Trigger Performance Leveraged Upside SecuritiesSM

Principal at Risk Securities

U.S. Holders would be required to accrue into income original issue discount on the Trigger PLUS every year at a “comparable yield” determined at the time of issuance and recognize all income and gain in respect of the Trigger PLUS as ordinary income. Additionally, as discussed under “United States Federal Taxation—FATCA Legislation” in the accompanying prospectus supplement for PLUS, the withholding rules commonly referred to as “FATCA” would apply to the Trigger PLUS if they were recharacterized as debt instruments. The risk that financial instruments providing for buffers, triggers or similar downside protection features, such as the Trigger PLUS, would be recharacterized as debt is greater than the risk of recharacterization for comparable financial instruments that do not have such features. We do not plan to request a ruling from the IRS regarding the tax treatment of the Trigger PLUS, and the IRS or a court may not agree with the tax treatment described in the Tax Disclosure Sections.
━━━━━━━━━━━━━━━━
• _WORK REQUEST_
List every phrase or term that stands inside quotation marks in the text on the Trigger PLUS, in order of appearance.

• _DATA PROVIDED_
━━━━━━━━━━━━━━━━
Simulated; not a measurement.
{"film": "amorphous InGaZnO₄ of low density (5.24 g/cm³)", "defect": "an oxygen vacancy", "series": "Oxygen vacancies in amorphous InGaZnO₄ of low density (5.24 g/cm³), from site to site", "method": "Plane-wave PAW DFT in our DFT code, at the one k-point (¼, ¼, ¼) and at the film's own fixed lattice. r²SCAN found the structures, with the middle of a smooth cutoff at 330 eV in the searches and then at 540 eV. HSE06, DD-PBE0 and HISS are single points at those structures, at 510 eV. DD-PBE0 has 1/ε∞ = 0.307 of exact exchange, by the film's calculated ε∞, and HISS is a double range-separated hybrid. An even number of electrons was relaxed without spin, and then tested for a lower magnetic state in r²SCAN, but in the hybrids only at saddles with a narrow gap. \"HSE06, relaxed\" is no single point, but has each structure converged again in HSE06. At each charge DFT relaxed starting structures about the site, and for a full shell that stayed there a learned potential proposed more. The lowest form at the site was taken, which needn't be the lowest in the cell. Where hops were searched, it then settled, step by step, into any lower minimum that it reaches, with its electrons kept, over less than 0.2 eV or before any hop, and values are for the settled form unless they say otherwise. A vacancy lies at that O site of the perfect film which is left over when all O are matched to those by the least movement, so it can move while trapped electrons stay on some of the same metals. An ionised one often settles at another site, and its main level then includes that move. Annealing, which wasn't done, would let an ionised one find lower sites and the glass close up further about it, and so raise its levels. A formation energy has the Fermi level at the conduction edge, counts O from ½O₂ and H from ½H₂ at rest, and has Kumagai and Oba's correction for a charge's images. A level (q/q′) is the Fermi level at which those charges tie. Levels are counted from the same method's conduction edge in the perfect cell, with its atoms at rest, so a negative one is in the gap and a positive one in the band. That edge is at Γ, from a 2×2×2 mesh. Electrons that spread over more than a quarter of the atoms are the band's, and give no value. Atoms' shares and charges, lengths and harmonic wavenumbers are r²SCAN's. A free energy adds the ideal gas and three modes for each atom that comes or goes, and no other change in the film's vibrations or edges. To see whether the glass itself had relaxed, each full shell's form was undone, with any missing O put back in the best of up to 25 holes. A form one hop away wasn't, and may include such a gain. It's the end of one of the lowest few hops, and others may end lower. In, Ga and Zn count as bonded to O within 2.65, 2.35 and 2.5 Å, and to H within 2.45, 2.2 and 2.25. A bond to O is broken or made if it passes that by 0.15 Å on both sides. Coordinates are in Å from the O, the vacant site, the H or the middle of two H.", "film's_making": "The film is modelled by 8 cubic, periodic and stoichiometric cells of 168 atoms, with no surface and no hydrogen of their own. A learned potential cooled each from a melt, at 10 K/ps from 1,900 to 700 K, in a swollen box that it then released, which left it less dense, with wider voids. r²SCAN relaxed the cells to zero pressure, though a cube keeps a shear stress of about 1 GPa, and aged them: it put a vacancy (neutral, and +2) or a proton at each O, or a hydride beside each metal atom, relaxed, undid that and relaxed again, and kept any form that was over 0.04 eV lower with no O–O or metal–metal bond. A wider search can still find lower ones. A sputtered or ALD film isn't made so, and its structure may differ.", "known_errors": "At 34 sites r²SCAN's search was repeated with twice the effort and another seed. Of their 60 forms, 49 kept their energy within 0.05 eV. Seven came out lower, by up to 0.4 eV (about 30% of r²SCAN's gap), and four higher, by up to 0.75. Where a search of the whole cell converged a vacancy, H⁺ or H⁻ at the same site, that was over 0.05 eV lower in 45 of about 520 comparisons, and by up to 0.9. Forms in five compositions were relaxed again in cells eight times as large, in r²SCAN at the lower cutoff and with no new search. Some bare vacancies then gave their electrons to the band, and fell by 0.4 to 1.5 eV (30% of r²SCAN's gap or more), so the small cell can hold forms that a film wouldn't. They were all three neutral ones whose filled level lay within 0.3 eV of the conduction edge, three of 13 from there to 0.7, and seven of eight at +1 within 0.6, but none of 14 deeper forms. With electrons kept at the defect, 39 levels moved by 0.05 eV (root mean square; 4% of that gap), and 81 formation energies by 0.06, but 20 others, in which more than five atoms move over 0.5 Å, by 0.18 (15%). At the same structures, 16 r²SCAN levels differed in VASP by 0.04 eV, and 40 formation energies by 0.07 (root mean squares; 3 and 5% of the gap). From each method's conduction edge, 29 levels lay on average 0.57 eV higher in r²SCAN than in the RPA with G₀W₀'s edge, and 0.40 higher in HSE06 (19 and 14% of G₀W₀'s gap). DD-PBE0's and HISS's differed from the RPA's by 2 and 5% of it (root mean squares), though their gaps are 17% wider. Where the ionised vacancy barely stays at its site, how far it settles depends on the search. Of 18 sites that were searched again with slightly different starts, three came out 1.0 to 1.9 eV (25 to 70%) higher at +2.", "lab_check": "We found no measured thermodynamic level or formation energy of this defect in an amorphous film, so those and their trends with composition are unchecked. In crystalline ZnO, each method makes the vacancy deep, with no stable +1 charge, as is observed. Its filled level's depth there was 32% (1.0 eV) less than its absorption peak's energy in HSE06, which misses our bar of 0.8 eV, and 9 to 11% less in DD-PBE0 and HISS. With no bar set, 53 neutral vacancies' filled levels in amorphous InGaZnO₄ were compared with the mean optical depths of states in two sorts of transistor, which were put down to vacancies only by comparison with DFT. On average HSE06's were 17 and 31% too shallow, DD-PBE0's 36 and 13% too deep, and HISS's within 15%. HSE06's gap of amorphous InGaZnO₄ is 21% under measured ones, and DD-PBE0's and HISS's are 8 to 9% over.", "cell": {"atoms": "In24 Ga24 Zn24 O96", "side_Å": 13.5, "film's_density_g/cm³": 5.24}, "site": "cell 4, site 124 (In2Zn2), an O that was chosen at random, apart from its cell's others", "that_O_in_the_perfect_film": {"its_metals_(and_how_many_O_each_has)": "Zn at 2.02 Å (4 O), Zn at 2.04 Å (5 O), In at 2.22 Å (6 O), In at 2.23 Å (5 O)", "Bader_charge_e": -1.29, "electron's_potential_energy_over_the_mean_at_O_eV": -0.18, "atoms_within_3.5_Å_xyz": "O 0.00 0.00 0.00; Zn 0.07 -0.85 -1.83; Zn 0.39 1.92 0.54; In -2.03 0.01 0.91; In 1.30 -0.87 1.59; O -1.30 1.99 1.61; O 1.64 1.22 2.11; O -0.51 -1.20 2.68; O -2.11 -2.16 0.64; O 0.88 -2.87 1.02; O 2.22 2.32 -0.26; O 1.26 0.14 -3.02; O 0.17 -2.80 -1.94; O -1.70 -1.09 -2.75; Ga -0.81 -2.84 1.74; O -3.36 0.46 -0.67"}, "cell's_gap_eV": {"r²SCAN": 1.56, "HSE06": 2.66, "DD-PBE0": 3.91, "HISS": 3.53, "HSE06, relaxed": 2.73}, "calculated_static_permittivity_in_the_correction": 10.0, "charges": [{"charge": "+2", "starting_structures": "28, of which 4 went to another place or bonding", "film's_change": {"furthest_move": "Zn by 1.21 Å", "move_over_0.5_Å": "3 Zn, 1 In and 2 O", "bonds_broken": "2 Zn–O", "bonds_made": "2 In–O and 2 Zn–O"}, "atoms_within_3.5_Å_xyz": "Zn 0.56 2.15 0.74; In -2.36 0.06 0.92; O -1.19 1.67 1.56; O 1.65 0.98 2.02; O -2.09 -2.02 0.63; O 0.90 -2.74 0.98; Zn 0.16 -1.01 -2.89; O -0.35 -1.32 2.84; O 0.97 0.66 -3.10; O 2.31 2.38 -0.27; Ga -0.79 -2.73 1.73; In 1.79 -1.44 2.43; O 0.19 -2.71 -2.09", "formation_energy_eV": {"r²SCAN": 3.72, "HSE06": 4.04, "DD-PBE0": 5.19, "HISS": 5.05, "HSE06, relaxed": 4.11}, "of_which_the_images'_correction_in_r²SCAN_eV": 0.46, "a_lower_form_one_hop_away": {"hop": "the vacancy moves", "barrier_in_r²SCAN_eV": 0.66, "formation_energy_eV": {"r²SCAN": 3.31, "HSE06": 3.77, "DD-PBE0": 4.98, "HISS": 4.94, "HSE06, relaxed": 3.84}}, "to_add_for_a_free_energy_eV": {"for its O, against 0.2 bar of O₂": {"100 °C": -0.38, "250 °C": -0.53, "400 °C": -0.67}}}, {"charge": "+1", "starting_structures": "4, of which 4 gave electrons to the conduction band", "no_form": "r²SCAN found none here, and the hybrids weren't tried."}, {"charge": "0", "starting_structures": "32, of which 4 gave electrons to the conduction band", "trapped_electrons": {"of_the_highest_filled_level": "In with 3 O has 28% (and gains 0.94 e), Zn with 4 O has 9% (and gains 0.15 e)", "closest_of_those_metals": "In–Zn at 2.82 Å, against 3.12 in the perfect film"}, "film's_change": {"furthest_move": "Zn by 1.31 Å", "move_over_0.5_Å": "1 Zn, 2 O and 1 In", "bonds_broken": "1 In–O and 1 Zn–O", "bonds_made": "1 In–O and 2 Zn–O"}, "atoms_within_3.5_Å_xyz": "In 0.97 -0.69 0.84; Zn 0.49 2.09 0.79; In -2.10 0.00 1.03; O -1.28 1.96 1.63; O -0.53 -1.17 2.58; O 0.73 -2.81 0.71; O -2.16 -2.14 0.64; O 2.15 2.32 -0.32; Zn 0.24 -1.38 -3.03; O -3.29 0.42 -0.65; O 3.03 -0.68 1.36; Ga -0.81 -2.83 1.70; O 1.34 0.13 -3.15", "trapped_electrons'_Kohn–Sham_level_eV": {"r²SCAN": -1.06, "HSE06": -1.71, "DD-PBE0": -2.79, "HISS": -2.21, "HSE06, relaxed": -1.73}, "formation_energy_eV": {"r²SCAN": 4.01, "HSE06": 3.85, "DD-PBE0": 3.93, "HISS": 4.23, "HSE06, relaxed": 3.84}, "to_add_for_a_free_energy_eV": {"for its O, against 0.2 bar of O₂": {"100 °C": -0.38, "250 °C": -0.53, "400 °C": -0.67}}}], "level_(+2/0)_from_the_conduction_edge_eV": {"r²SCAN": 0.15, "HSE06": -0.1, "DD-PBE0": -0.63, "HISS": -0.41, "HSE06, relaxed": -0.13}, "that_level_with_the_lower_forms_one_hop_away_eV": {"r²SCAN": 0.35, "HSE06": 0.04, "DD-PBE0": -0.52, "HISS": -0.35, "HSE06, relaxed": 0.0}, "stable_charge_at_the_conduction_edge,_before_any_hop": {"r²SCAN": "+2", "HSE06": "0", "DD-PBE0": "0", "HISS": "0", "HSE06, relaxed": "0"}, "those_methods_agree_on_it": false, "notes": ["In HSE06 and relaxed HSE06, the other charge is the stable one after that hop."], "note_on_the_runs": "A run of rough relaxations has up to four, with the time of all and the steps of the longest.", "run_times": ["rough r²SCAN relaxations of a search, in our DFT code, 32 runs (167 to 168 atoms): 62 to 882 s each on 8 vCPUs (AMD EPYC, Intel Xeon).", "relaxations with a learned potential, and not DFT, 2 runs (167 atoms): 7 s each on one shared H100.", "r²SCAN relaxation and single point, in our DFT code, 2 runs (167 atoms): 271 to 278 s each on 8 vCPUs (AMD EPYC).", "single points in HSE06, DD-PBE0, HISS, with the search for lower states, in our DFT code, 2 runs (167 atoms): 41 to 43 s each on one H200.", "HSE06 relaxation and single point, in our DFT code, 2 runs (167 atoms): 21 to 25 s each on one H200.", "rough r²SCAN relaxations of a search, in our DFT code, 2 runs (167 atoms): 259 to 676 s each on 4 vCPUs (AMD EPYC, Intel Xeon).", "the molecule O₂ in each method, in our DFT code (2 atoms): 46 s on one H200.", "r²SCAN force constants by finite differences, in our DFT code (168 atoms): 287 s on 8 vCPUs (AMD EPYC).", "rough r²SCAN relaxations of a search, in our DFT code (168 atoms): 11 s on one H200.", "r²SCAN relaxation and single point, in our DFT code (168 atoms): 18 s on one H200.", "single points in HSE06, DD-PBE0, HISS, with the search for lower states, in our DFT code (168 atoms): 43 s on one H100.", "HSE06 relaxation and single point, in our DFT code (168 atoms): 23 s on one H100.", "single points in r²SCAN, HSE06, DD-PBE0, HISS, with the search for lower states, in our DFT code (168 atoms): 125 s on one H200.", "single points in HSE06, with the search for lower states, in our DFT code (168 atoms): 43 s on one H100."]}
━━━━━━━━━━━━━━━━
• _ANSWER SECTION_
- comparable yield
- United States Federal Taxation—FATCA Legislation
- FATCA